An understanding of the fundamental physics of the Earth's interior requires information about the phase transitions and thermodynamic properties of key mantle-forming mineral phases. Inelastic neutron scattering (INS) is an indispensable tool for determining key lattice dynamics properties like the phonon dispersion relation (PDR) and density of states, which govern a wide range of material behaviors including structural phase transitions, thermodynamic properties, elasticity, and melting. In this chapter we review recent reported studies involving INS and lattice dynamics calculations of geophysically important minerals. We also review recent applications of INS involving experimental and theoretical ab initio and atomistic studies of the phonon spectra and thermodynamic properties of minerals and of other novel phenomena like high-pressure phonon softening, structural phase transitions, pressure-induced amorphization, magnetic excitations, melting, etc. We discuss the current understanding of the dynamical behavior, thermodynamic properties, and phase transitions of key mantle components like the olivine and pyroxene end members forsterite and enstatite, the mineral zircon, important silica polymorphs, and magnesium oxide; recent results on water and ice; other complex silicates; hydrogen storage materials; etc.

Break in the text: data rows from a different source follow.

Relaxed structures from a DFT study of the etch step (*N)2(*NH)Si(SH) + H2O(g) → (*N)2Si(OH)(SH)···*NH2 (H2O adding across the Si-N back bond (to *NH)) on β-Si3N4(0001) with 6.0 NH2 and 6.0 NH per nm²

They can include metastable forms, forms that only their symmetry keeps from distorting, and reference structures, such as a clean host or a free molecule. Many lattices were held, and may come from another functional. Learned potentials proposed many of the starting structures, and made any amorphous part.

A slab (46 H, 68 N, 1 O, 1 S and 45 Si atoms), relaxed in r2SCAN+rVV10 with the first 60 atoms held:
161
Lattice="13.1581 0 0 -6.5791 11.3953 0 0 0 25" pbc="T T F"
H 10.907 0.976 6
H 6.859 1.361 6
H 1.971 1.461 6
H 4.328 4.775 6
H 0.28 5.159 6
H 8.55 5.26 6
H -2.251 8.573 6
H 6.859 8.958 6
H 1.971 9.058 6
H 4.546 1.866 6.36
H -0.657 2.727 6.36
H 9.269 3.005 6.359
H -2.033 5.664 6.36
H 5.922 6.525 6.36
H 2.689 6.803 6.359
H 4.546 9.463 6.36
H -0.657 10.323 6.36
H -3.89 10.602 6.359
N 8.772 0 7.197
Si 10.487 0.212 7.197
Si 7.731 1.379 7.197
Si 1.52 2.207 7.197
N -0.203 2.392 7.197
N 4.609 2.426 7.197
N 8.752 2.779 7.197
N 2.193 3.798 7.197
Si 3.908 4.011 7.197
Si 1.152 5.177 7.197
Si 8.099 6.006 7.197
N -1.97 6.225 7.197
N 6.376 6.191 7.197
N 2.173 6.577 7.197
N -4.386 7.597 7.197
Si -2.672 7.809 7.197
Si 7.731 8.975 7.197
Si 1.52 9.804 7.197
N -0.203 9.989 7.197
N 4.609 10.023 7.197
N -4.406 10.375 7.197
N 4.386 0 8.649
N 10.985 1.02 8.649
N 1.97 1.372 8.649
N 6.783 1.406 8.649
Si 5.059 1.591 8.649
Si -1.152 2.42 8.649
Si 9.251 3.586 8.649
N -2.193 3.799 8.649
N 4.406 4.818 8.649
N 0.203 5.205 8.649
N 8.549 5.171 8.649
Si -1.52 5.389 8.649
Si 5.427 6.218 8.649
Si 2.672 7.384 8.649
N 4.386 7.597 8.649
N -2.173 8.617 8.649
N 1.97 8.969 8.649
N 6.782 9.003 8.649
Si 5.059 9.188 8.649
Si -1.152 10.017 8.649
Si -3.908 11.183 8.649
Si 10.491 0.198 10.099
Si 7.738 1.383 10.1
Si 1.506 2.209 10.102
N -0.22 2.389 10.096
N 4.617 2.412 10.096
N 8.758 2.789 10.093
N 2.193 3.798 10.128
Si 3.914 3.998 10.1
Si 1.161 5.192 10.101
Si 8.086 6.012 10.097
N -1.962 6.212 10.094
N 6.361 6.19 10.094
N 2.183 6.593 10.097
N -4.385 7.599 10.124
Si -2.665 7.798 10.101
Si 7.739 8.987 10.102
Si 1.506 9.802 10.107
N -0.219 9.988 10.092
N 4.622 10.011 10.097
N -4.403 10.393 10.095
N 2.195 11.392 10.124
Si -1.174 2.407 11.549
Si 9.242 3.607 11.544
N 8.541 5.184 11.548
N 4.384 0 11.648
N 10.981 1.004 11.553
N 1.949 1.375 11.567
N 6.798 1.404 11.552
Si 5.081 1.583 11.554
N 10.961 3.801 11.648
N 4.41 4.802 11.552
N 0.216 5.216 11.552
Si -1.502 5.388 11.554
Si 5.416 6.206 11.554
Si 2.665 7.409 11.561
N -2.171 8.6 11.552
N 1.953 8.979 11.563
N 6.799 9.005 11.557
Si 5.081 9.183 11.557
Si -1.162 10.004 11.553
Si -3.913 11.194 11.558
N 4.388 7.598 11.654
N -0.172 2.428 12.937
N 4.582 2.462 12.933
N 8.714 2.74 12.919
N 6.423 6.202 12.936
N -2.005 6.256 12.935
N 2.172 6.525 12.939
N -0.157 10.006 12.926
N 4.593 10.064 12.937
N -4.412 10.317 12.933
Si 10.468 0.219 13.014
Si 7.717 1.354 13.023
Si 1.519 2.23 13.009
Si 3.903 4.028 13.016
Si 1.144 5.167 13.015
Si 8.119 6.01 13.01
Si -2.675 7.827 13.02
Si 7.721 8.954 13.027
Si 1.534 9.799 13.05
N 8.772 0.002 13.168
N 2.197 3.802 13.155
N -4.378 7.592 13.176
H -0.488 3.131 13.609
H -2.372 5.621 13.642
H 2.929 6.472 13.622
H 6.089 6.888 13.616
H -3.676 10.305 13.639
H 4.294 1.832 13.678
H 9.288 2.971 13.719
H 4.303 9.437 13.683
H -0.535 10.614 13.65
N 6.76 1.302 14.449
N 4.319 4.924 14.429
N 0.148 5.065 14.422
N 8.649 5.169 14.439
N -2.233 8.718 14.43
N 6.758 8.841 14.446
N 11.001 0.941 14.509
H 11.944 1.319 14.47
N 1.951 9.014 14.5
H 5.291 5.153 14.581
H -0.469 5.841 14.621
H 1.832 8.017 14.587
H -1.251 8.878 14.61
H 1.494 0.187 14.74
H 6.126 2.049 14.688
H 8.128 4.335 14.68
H 6.068 9.516 14.744
S 2.026 1.405 14.939
H 10.389 1.631 14.926
H 8.705 5.779 15.246
H 7.228 8.44 15.246
H 2.618 9.395 15.16
H 7.158 0.846 15.257
H 3.864 4.619 15.279
H 0.626 4.746 15.255
H -2.724 8.454 15.274
H 4.409 10.975 15.631
O 4.368 10.095 16.101
H 4.472 10.289 17.036

A slab (46 H, 68 N, 1 O, 1 S and 45 Si atoms), relaxed in r2SCAN+rVV10 with the first 60 atoms held:
161
Lattice="13.1581 0 0 -6.5791 11.3953 0 0 0 25" pbc="T T F"
H 10.907 0.976 6
H 6.859 1.361 6
H 1.971 1.461 6
H 4.328 4.775 6
H 0.28 5.159 6
H 8.55 5.26 6
H -2.251 8.573 6
H 6.859 8.958 6
H 1.971 9.058 6
H 4.546 1.866 6.36
H -0.657 2.727 6.36
H 9.269 3.005 6.359
H -2.033 5.664 6.36
H 5.922 6.525 6.36
H 2.689 6.803 6.359
H 4.546 9.463 6.36
H -0.657 10.323 6.36
H -3.89 10.602 6.359
N 8.772 0 7.197
Si 10.487 0.212 7.197
Si 7.731 1.379 7.197
Si 1.52 2.207 7.197
N -0.203 2.392 7.197
N 4.609 2.426 7.197
N 8.752 2.779 7.197
N 2.193 3.798 7.197
Si 3.908 4.011 7.197
Si 1.152 5.177 7.197
Si 8.099 6.006 7.197
N -1.97 6.225 7.197
N 6.376 6.191 7.197
N 2.173 6.577 7.197
N -4.386 7.597 7.197
Si -2.672 7.809 7.197
Si 7.731 8.975 7.197
Si 1.52 9.804 7.197
N -0.203 9.989 7.197
N 4.609 10.023 7.197
N -4.406 10.375 7.197
N 4.386 0 8.649
N 10.985 1.02 8.649
N 1.97 1.372 8.649
N 6.783 1.406 8.649
Si 5.059 1.591 8.649
Si -1.152 2.42 8.649
Si 9.251 3.586 8.649
N -2.193 3.799 8.649
N 4.406 4.818 8.649
N 0.203 5.205 8.649
N 8.549 5.171 8.649
Si -1.52 5.389 8.649
Si 5.427 6.218 8.649
Si 2.672 7.384 8.649
N 4.386 7.597 8.649
N -2.173 8.617 8.649
N 1.97 8.969 8.649
N 6.782 9.003 8.649
Si 5.059 9.188 8.649
Si -1.152 10.017 8.649
Si -3.908 11.183 8.649
Si 10.494 0.199 10.101
Si 7.739 1.384 10.1
Si 1.505 2.209 10.1
N -0.22 2.391 10.096
N 4.616 2.412 10.096
N 8.758 2.79 10.092
N 2.192 3.798 10.132
Si 3.914 3.999 10.102
Si 1.16 5.191 10.101
Si 8.085 6.011 10.097
N -1.96 6.213 10.093
N 6.359 6.188 10.094
N 2.182 6.592 10.096
N -4.385 7.598 10.122
Si -2.665 7.799 10.101
Si 7.738 8.986 10.103
Si 1.507 9.803 10.104
N -0.218 9.989 10.094
N 4.621 10.011 10.096
N -4.399 10.39 10.095
N 2.195 11.394 10.127
Si 9.241 3.609 11.544
N 8.537 5.182 11.547
N 10.985 1.006 11.555
N 1.951 1.372 11.56
N 6.797 1.409 11.553
Si 5.079 1.583 11.554
Si -1.173 2.41 11.551
N 10.96 3.802 11.65
N 4.407 4.802 11.556
N 0.215 5.215 11.554
Si -1.505 5.39 11.555
Si 5.416 6.207 11.556
Si 2.67 7.405 11.559
N 4.389 7.599 11.65
N -2.169 8.602 11.553
N 1.956 8.976 11.557
N 6.799 9.008 11.554
Si 5.083 9.186 11.559
Si -1.159 10.002 11.558
Si -3.911 11.189 11.56
N -2.193 11.393 11.652
N -0.168 2.443 12.938
N 4.575 2.459 12.933
N 8.723 2.738 12.921
N 6.421 6.206 12.937
N -2.01 6.258 12.937
N 2.171 6.523 12.936
N -0.15 10.004 12.935
N 4.595 10.068 12.935
N -4.426 10.335 12.944
Si 10.475 0.221 13.021
Si 7.719 1.356 13.019
Si 1.521 2.215 13.003
Si 3.901 4.026 13.021
Si 1.145 5.164 13.015
Si 8.117 6.014 13.008
Si -2.682 7.83 13.019
Si 7.712 8.963 13.032
Si 1.546 9.801 13.031
N 8.773 0.003 13.176
N 2.193 3.792 13.176
N -4.383 7.599 13.163
H -0.466 3.176 13.587
H -2.418 5.624 13.625
H 2.918 6.496 13.631
H 6.095 6.907 13.607
H -0.513 10.646 13.639
H 4.266 1.827 13.669
H 9.391 2.863 13.672
H 4.284 9.443 13.677
H -3.695 10.313 13.655
N 6.746 1.302 14.44
H 11.869 1.48 14.441
N 4.328 4.922 14.429
N 0.14 5.077 14.419
N 8.667 5.177 14.427
N -2.248 8.727 14.425
N 6.739 8.809 14.439
N 2.103 8.989 14.434
N 10.982 0.989 14.491
H 6.115 2.062 14.645
H 8.219 4.292 14.623
H 5.298 5.17 14.564
H -0.517 5.832 14.564
H 1.81 8.046 14.638
H -1.271 8.909 14.606
S 2.035 1.153 14.837
H 6.132 9.542 14.789
H 10.303 1.522 15.015
H 7.235 8.4 15.22
H 7.189 0.938 15.272
H 3.886 4.631 15.29
H 0.63 4.846 15.274
H 8.661 5.761 15.255
H -2.751 8.492 15.269
H 2.288 9.534 15.264
H 2.142 2.325 15.494
H 4.924 11.187 15.77
O 5.256 10.557 16.455
H 6.109 10.928 16.703

A slab (46 H, 68 N, 1 O, 1 S and 45 Si atoms), relaxed in r2SCAN+rVV10 with the first 60 atoms held:
161
Lattice="13.1581 0 0 -6.5791 11.3953 0 0 0 25" pbc="T T F"
H 10.907 0.976 6
H 6.859 1.361 6
H 1.971 1.461 6
H 4.328 4.775 6
H 0.28 5.159 6
H 8.55 5.26 6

Inelastic neutron scattering and complementary techniques like inelastic X-ray scattering have been used to explore the high-pressure PDR and density of states of iron, diamond, and magnesium oxide; to study magnetic excitations; to estimate the magnetic contributions to thermodynamic properties; etc. The theoretical calculations enable fruitful microscopic interpretations of complex experimental data and provide an atomic-level understanding of vibrational and thermodynamic properties.